HI everyone, advice please if anyone has been in a similar situation 🙂

I have an amazing boyfriend who I love very much but lately I've been having thoughts about wanting to be single and feeling as though I want to discover myself outside of a relationship. We have been together for nearly 4 years and have a beautiful relationship. as context he is 31 and I'm 22 and he has always made it very clear that he wants kids and a house and all that in his late thirties (at the very latest). I have always wanted these things too but sometimes I feel like I'm trapped and that my future is structured and unyielding ... I feel like I know what I want for a period of time and then change my mind over and over again.
These thoughts aren't new to me though as I kind of shoved them down a year ago and couldn't justify breaking someones heart and gaining no benefit from being single again.
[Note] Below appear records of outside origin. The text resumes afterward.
We ran r2SCAN+rVV10 on 1L WSSe (Se side down) supported on ZrSiSe and found that its work of adhesion W_adh for rigid separation is 0.294 J m-2, its equilibrium interlayer distance deq is 3.479 Å, its contact work function is 4.915 eV and its E_vac(with sheet) − E_vac(without sheet) is 0.719 eV. We ran r2SCAN+rVV10 on polar orthorhombic hafnia-type HfO2 (100) covered by Au (111) (remark: this method failed a lab check: a work of adhesion's change between two substrates) and found that its work of separation is 0.64 J m-2, its work of adhesion Wad (at most 2γ_metal) is 0.64 J m-2 and its wetting angle is 118 °. We ran HSE06 with spin–orbit coupling on an In0.1875Ga0.8125As0.375Sb0.625/InAs heterostructure grown on InAs(001) and found that its CBM of InAs relative to In0.1875Ga0.8125As0.375Sb0.625 is -0.477 eV, its VBM of In0.1875Ga0.8125As0.375Sb0.625 relative to InAs is 0.465 eV, its calculated bandgap of In0.1875Ga0.8125As0.375Sb0.625 is 0.312 eV and its calculated bandgap of InAs is 0.300 eV. When an orthorhombic MoP2 (010)/orthorhombic CaSc2O4 (101) junction is calculated with r2SCAN+rVV10 (remark: this method failed a lab check: work of separation), the work of separation is 0.66 J m-2.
Task: estimate the r2SCAN result for an O atom (bonded to 1 In, 1 Ga and 1 Zn; 3.82 Å from the defect) at interstitial H (charge +1; as a hydroxyl; nearest metals Zn at 2.3 Å, Zn at 2.6 Å, Zn at 2.6 Å, In at 2.7 Å and In at 2.8 Å) in amorphous phase of In-Ga-Zn-O with 1:1:2 cation stoichiometry (remark: such values missed their lab check; a learned potential made the glass).
Answer: quadrupole coupling C_Q of ¹⁷O 5.77 MHz and field-gradient asymmetry η 0.28

Q: What does HSE06 on r2SCAN geometries give for an O atom (bonded to 2 In and 2 Zn at 1.97 to 2.19 Å) in non-crystalline InGaZnO<sub>4</sub> formed by cooling at 270 kelvin per picosecond (defect-free, quenched sample 5) (remark: such values missed their lab check; a learned potential made the glass)?
A: The quadrupole coupling C_Q of ¹⁷O is -1.99 MHz.

Task: estimate the LAK on r2SCAN geometries result for an O atom (bonded to 4 Zn; 2.94 Å from the defect) at interstitial H (charge -1; as a hydroxyl; nearest metals Ga at 2.4 Å, Zn at 2.5 Å, Zn at 2.6 Å, Ga at 2.8 Å and Ga at 3.0 Å) in amorphous In-Ga-Zn oxide (In:Ga:Zn = 1:1:4) (remark: such values missed their lab check; a learned potential made the glass; it may ionize in a larger cell; metals trap two of the electrons, and in HSE06 such forms are almost never as stable as charge +1).
Answer: quadrupole coupling C_Q of ¹⁷O -2.44 MHz

Task: estimate the LAK on r2SCAN geometries result for an O atom (bonded to 2 Ga and 1 Zn at 1.81 to 1.99 Å) in amorphous In-Ga-Zn oxide (In:Ga:Zn = 1:3:2) (defect-free, quenched sample 5) (remark: such values missed their lab check; a learned potential made the glass).
Answer: quadrupole coupling C_Q of ¹⁷O 4.93 MHz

Sorry if this doesnt make too much sense..

 

So I guess my dilemma is; I have a great relationship with not much to fault AT ALL, but why am I thinking about how much greener the grass is on the other side

 

sounds silly but I love him too much to do anything to hurt him... and that is probably damaging to me and will come back to haunt me later

 

 

If anyone can offer any advice or just let me know if this is crazy or not xx

sunny12345
sunny12345Posted 28-04-2020 09:08 PM

Comments

 
Janine-RO
Janine-ROPosted 29-04-2020 02:31 PM

Hey @sunny12345 , 

 

You definitely don't sound crazy at all - I think it's pretty common for people to have those kind of questions when you've been in a serious relationship from when you were pretty young. It sounds like your partner has some pretty definite ideas about what he wants from your future. I think it's completely natural to still be questioning what exactly you want from life when you're 22 - a lot of us change a lot in the years from 18 to 22, and I think it's completely natural to be feeling a bit scared and trapped about settling down with kids and a house. I know for me personally, I was in a serious relationship in my early twenties that I thought would be forever, but we ultimately decided that we needed to be apart to work out who we were outside of the relationship. On the other hand, I know people who did marry really young and have had really happy marriages. 

 

I'm wondering if you've ever chatted to your partner about how you're feeling about all of this?